Check these three statements against the text below on Allison's review of Energy Department loans. For each, answer yes if it agrees with the text or no if it does not, and quote the words that decide it. 1. Allison donated to Obama during his four-month review. 2. Congress set aside $10 billion for high-risk companies. 3. Energy Department lawyers approved Allison's selection only after his review had begun.
*** Opening Source text ***
Allison did not make any Obama donations during his four-month review of Energy Department loans, and he has a long history of working with and giving money to both political parties. However, Republican Party officials and congressional critics of the energy loans said Allison's donations to Obama raise doubts about his objectivity and highlight his decision not to assess multimillion-dollar loans to two companies that later went into bankruptcy the troubled Solyndra solar panel company and Beacon Power, an energy storage firm.
Allison's report, completed in February and touted by the White House, acknowledged that the Energy Department could lose as much as $3 billion in loans, but it concluded that was far less than the $10 billion set aside by Congress for high-risk companies. The review did not assess the two bankrupt firms because those loans were no longer current. Allison told Congress that "DOE has negotiated protections in the loan agreements that enable it to cut off further funding and to demand more credit protection if projects do not meet targets." He also urged the Energy Department to toughen its oversight.
Allison defended the integrity of his review in an interview with The Associated Press. He said that he did not make the decision to back a presidential candidate until after he had finished his work and that his selection was approved by Energy Department lawyers before he began his review last October to "ensure there was no hint of bias or conflict of interest."
"I was on the record with the White House that this had to be completely independent review and they agreed," he said Wednesday in a telephone interview from his home in Westport, Conn. "It didn't hew to anybody's political suasion, I think, and it had to be fully factual or it wouldn't be credible."
*** Closing Source text ***
*** Opening Data for analysis ***
Crystal & Symmetry & Functional & Calculated energy band gap [eV] & measured \\
\hline
Ba2OTe & P4/nmm & HSE06 & 1.42 & optical gap = 3.0 eV (approximate value) \\
BiInS2 & Pmc21 & HSE06 & 0.54 & - \\
Ir7Zn5B3 & Pmma & r²SCAN & 0.00 & - \\
Sr2Ni10H & Cmmm & r²SCAN & 0.00 & - \\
DFT results

ZnO (space group #186), inversion boundary (IDB* model) with (10-10) boundary plane, under 3% tensile strain along the plane's normal, counting the work against that constant stress; LDA on r2SCAN geometries (remark: not checked against measurements); planar fault energy: 150 mJ/m²
Ir (space group Fm-3m), coherent twin boundary on (111); DFT-r2SCAN (remark: not checked against measurements); planar fault energy: 203 mJ/m²; unrelaxed fault energy: 208 mJ/m²
SiC (space group #186), (3,1) single Shockley-type stacking fault on (0001), 4H polytype, Zhdanov numbers counted towards the Si face; r2SCAN with an RPA correction; planar fault energy: 12.4 mJ/m²
CdTe (space group #216), twinned slab bounded by two (111) twin boundaries three interplanar spacings apart, both faces together; LDA on r2SCAN geometries (remark: not checked against measurements); planar fault energy: 14.2 mJ/m²
Ru (space group Fm-3m), intrinsic stacking fault on (111), under 2% compressive biaxial strain in the plane; LDA on r2SCAN geometries (remark: not checked against measurements); planar fault energy: -443 mJ/m²
InP (space group #186), inversion boundary (IDB* model) with (10-10) boundary plane; PBEsol on r2SCAN geometries (remark: not checked against measurements); planar fault energy: 169 mJ/m²
ZnTe (space group #216), (110) antiphase boundary, after sliding sideways from the ideal structure, with 10×10²⁰ free holes per cm³; PBEsol on r2SCAN geometries (remark: not checked against measurements); planar fault energy: 899 mJ/m²
AlP (space group #216), (110) antiphase boundary, after sliding sideways from the ideal structure; PBEsol on r2SCAN geometries (remark: not checked against measurements); planar fault energy: 1021 mJ/m²
AlSb (space group #216), extrinsic stacking fault (ESF) on (111); LDA on r2SCAN geometries (remark: not checked against measurements); planar fault energy: 20.1 mJ/m²
InAs (space group F-43m), coherent twin boundary on (111), a rotation twin, under 3% tensile strain along the plane's normal, counting the work against that constant stress; LDA on r2SCAN geometries (remark: not checked against measurements); planar fault energy: 14.9 mJ/m²
ZnSe (space group #216), CTB on (111), a rotation twin, under 2% compressive biaxial strain in the plane; PBEsol on r2SCAN geometries (remark: not checked against measurements); planar fault energy: 6.2 mJ/m²
BN (space group #216), (110) antiphase boundary, after sliding sideways from the ideal structure, under 2% tensile biaxial strain in the plane; HSE06 on r2SCAN geometries (remark: not checked against measurements); planar fault energy: 5769 mJ/m²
*** Closing Data for analysis ***
### Response to this task
1. No: "Allison did not make any Obama donations during his four-month review"
2. Yes: "the $10 billion set aside by Congress for high-risk companies"
3. No: "his selection was approved by Energy Department lawyers before he began his review"